What exactly is the occasion we are marking on our birthdays?
Depending on our mood at the time, there could be any number of answers to the above question, but I suspect they fall into two broad categories: either an acknowledgement of the day x years ago when a new life took its first faltering breaths; or the sense that it's a miracle you ever managed to get this far.
When a man with the mindset of your author, such that each backward step (be that caused by error, misfortune, or the natural course of events) results in a
complete obliteration of all self-confidence or esteem, then we can understand why the negotiation of another year is met with a degree of astonishment.
I am now assured that the will to live transcends everything else, and this is what I'll celebrate later today.

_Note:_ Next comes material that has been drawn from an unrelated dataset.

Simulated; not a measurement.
{"formula": "CaSn4Te5", "space_group": "I4/mmm", "property": "surface energy and band edges", "of": {"face": "(1 1 0)", "termination": "CaSn4Te5, with CaSn4Te5 at 3.17 Å beneath it as cut"}, "method": {"name": "r²SCAN+rVV10 on a slab, with HSE06 for the band edges that are marked so", "program": "dft", "known_error": "In our tests on ten faces, ionisation energies were on average 0.4 eV off in HSE06 and 0.8 in r²SCAN, and up to 1.1 and 1.7 too low (MgO), and seven faces' affinities 0.3 and 0.4 eV off on average, and up to 0.9 and 1.2; the surface energy is untested."}, "notes": ["The cut breaks 7.9 Sn–Te (3.17 Å) and 2.0 Ca–Te (3.17 Å) bonds per nm², for the two new faces together.", "The slab is bare and stoichiometric. A learned potential (PET-OMat) chose its cut and starting positions, from which r²SCAN+rVV10 relaxed it, with its middle held. A reconstruction may have been missed.", "The remaining notes are on the crystal's structure and ground state.", "The ground state's two gaps alone don't show whether spin–orbit coupling has inverted the bands.", "With spin–orbit coupling a gap in r²SCAN+rVV10 is usually too narrow, unless the bands are inverted, so it needn't be nearer the real one than the gap without."], "caution": "Some of these results are doubtful; see the notes after them.", "values": {"surface_energy_J_per_m2": 0.36, "ionisation_energy_eV": 3.94, "electron_affinity_eV": 3.56, "ionisation_energy_hse06_eV": 4.01, "electron_affinity_hse06_eV": 3.48, "gap_at_face_eV": 0.37, "tensile_surface_stress_averaged_over_directions_N_per_m": 0.0, "outer_atoms_move_out_from_slab_middle_A": {"Ca": -0.11, "Sn": -0.14, "Te": 0.0}}, "structure": {"cell": {"a": 4.479, "c": 31.822}, "sites": [["Ca", "2a", 0, 0, 0], ["Sn", "4e", 0, 0, 0.2007], ["Sn", "4e", 0, 0, 0.3997], ["Te", "2b", 0, 0, 0.5], ["Te", "4e", 0, 0, 0.1003], ["Te", "4e", 0, 0, 0.3]], "relaxed_in": "r²SCAN+rVV10", "starting_structure": "a calculated one, made by putting other elements into a structure from the Materials Project or the Crystallography Open Database and relaxing it with the learned potential PET-OMat", "slab": {"atoms": 60, "thickness_A": 19.0, "surface_cell": {"a": 6.33, "b": 16.22, "gamma": 101.3}}}, "ground_state": {"method": "r²SCAN+rVV10", "program": "dft", "energy_above_hull_meV_per_atom": 10, "magnetic_order": "none"}, "notes_on_the_results": {"notes": ["The values leave out spin–orbit coupling, which takes the crystal's gap from 0.37 to 0.17 eV, and can move both band edges. If it inverts the bands, the real face may have states that cross the gap.", "The remaining notes are on the crystal's structure and ground state.", "In r²SCAN+rVV10, a gap as narrow as this crystal's is often half the real one, or less."]}, "run_times": {"this_property": ["The learned potential PET-OMat, first guess at the structure, which DFT may not use (10 atoms): 10 s on 4 vCPUs (AMD EPYC).", "The learned potential PET-OMat, screening and relaxations of candidate slabs, 3 runs (at most 128 atoms): from 44 s (1 face) to 4.9 min (14 faces) on 16 vCPUs (AMD EPYC), summing to 7.2 min.", "r²SCAN+rVV10 relaxation in a fixed cell, 2 runs (cell with vacuum, 4 steps): 32 s (10 atoms, 25 k-points) and 1.7 min (40 atoms, 8 k-points) on 4 vCPUs.", "r²SCAN+rVV10 relaxation in a fixed cell, 5 runs (cell with vacuum): from 8 s (20 atoms, 25 k-points, 3 steps) to 2.8 min (120 atoms, 4 k-points, 6 steps) on 16 vCPUs, summing to 7.6 min.", "r²SCAN+rVV10 single point, 7 runs: from 11 s (10 atoms, 49 k-points, cell with vacuum) to 80 s (40 atoms, 10 k-points, cell with vacuum) on 4 vCPUs, summing to 4.8 min.", "r²SCAN+rVV10 single point, 4 runs (cell with vacuum): from 11 s (40 atoms, 3 k-points) to 2.0 min (120 atoms, 5 k-points) on 16 vCPUs, summing to 3.2 min.", "r²SCAN+rVV10 single point, 3 runs (cell with vacuum): from 4 s (40 atoms, 10 k-points) to 5 s (80 atoms, 5 k-points) on one H100 GPU, summing to 13 s.", "r²SCAN+rVV10 single point with band energies, 3 runs (cell with vacuum): from 12 s (20 atoms, 49 k-points, bands at 23 k-points) to 3.9 min (120 atoms, 5 k-points, bands at 10 k-points) on 16 vCPUs (AMD EPYC), summing to 5.5 min.", "r²SCAN+rVV10 single point with band energies, 2 runs (10 atoms, bands at 1 k-point): 7 s (81 k-points) and 12 s (49 k-points) on 4 vCPUs.", "HSE06 single point with band energies (10 atoms, 49 k-points, bands at 5 k-points): 14 s on 16 vCPUs (AMD EPYC).", "HSE06 single point, 3 runs (cell with vacuum): from 10 s (10 atoms, 16 k-points) to 6.0 min (80 atoms, 3 k-points) on 16 vCPUs (AMD EPYC), summing to 7.5 min.", "Together these used 8.8 vCPU-hours and 13 s of an H100.", "These runs were for 4 cuts of its faces together."]}}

For much of the year, I've had no interest in survival, and yet I endure.
Since my last birthday - the 31st - I have seen three of the markers by which I locate myself taken away, one after the other, and I have thereafter drifted, alone and uncertain.
First, the idea of a meaningful future was extinguished when Bluefish and I not so much decoupled (such is for trains and implies a deliberate and careful separation) as reached a point of exhaustion akin to having fought an illness for so long that the alternatives were to rid oneself of the complaint, or die of sadness.
Thus I knew I should not be going to Australia, the Martian dust-red point of infinite distance which might well have otherwise become home. This made the remaining ties in this country more important - if I cannot float to the antipodes on the heavy, drug-like fug of emotion that is Bluefish, then nail me down here until further notice.
Two of the nails which fasten me permanently to England were whipped out in quick succession: one in August, one in November, and I have become unfixed, existing now everywhere and nowhere.
There is little to live for, yet, against any form of rational judgement, I am still here, like a dose of the clap, or an unpaid bill.
I lost a lot, but the furrowed and self-loathing absorber of those losses remains, grimly prepared to relinquish whatever is left. That I shall do so, eventually, is inevitable, and yet I feel painfully certain I'll reach 33, with the endless seam of despair that I continue to plunge down never quite bottoming out.